Economists polled by Singapore’s central bank predict the economy will grow at a slower pace than previously expected, as the export-reliant nation grapples with falling global trade.
According to the Monetary Authority of Singapore, polled economists’ median forecast was for Singapore’s GDP to grow 1.4% this year, compared with a previous expectation for 1.8% growth, MarketWatch reported.
The December survey of professional forecasters, sent out in late November by MAS, found economists turned more bearish since the previous survey.
Singapore’s main nonoil domestic exports are expected to fall 4.4% in 2016, according to the median estimate in the poll of external economists by the MAS. That was worse than a 3.6% contraction in exports of goods made in Singapore predicted in a similar survey in September and a 2.1% fall predicted in June.

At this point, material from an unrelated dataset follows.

Estimates for ideal, clean interfaces

Within estimated r²SCAN+rVV10, Im-3m Nb(100) on R-3m BaGeF6(10-10) (remark: this method failed a lab check: work of separation) is found to have a work of separation of 1.08 J/m². the Tl (0001)–Si-terminated Mo5Si3 (110) interface was studied in estimated r²SCAN+rVV10 (remark: this method has passed no lab check, and failed one on pairs that react), where its work of separation equals 1.2 J/m². Within estimated r²SCAN+rVV10, Sr(111) on CaSnO3(001) (orthorhombic perovskite structure) (remark: this method failed a lab check: a work of adhesion's change between two substrates) is found to have a work of separation of 2.35 J/m². a film of CdGeAs2 (110) on CdSiAs2 (110) was studied in estimated r²SCAN+rVV10, where its work of separation equals 1.37 J/m².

A total of 22 economists and analysts who monitor Singapore’s economy responded to the central bank’s survey. They don’t represent the views or forecasts of the central bank, the MAS said in a statement on Wednesday.
The survey predicted gross domestic product would rise 1.5% in 2017, down from the 1.8% GDP growth predicted in a survey three months ago and a 2.1% gain expected in a June survey.
Buffeted by Declines
Singapore’s small, open economy has been buffeted by declines in global trade as well as its exposure to sharp drops in commodity prices. Redundancies in the first nine months of the year hit their highest since the first nine months of 2009, during the global financial crisis, government data earlier this week showed.
The forecasters expected the headline consumer price index would rise 1.0% next year.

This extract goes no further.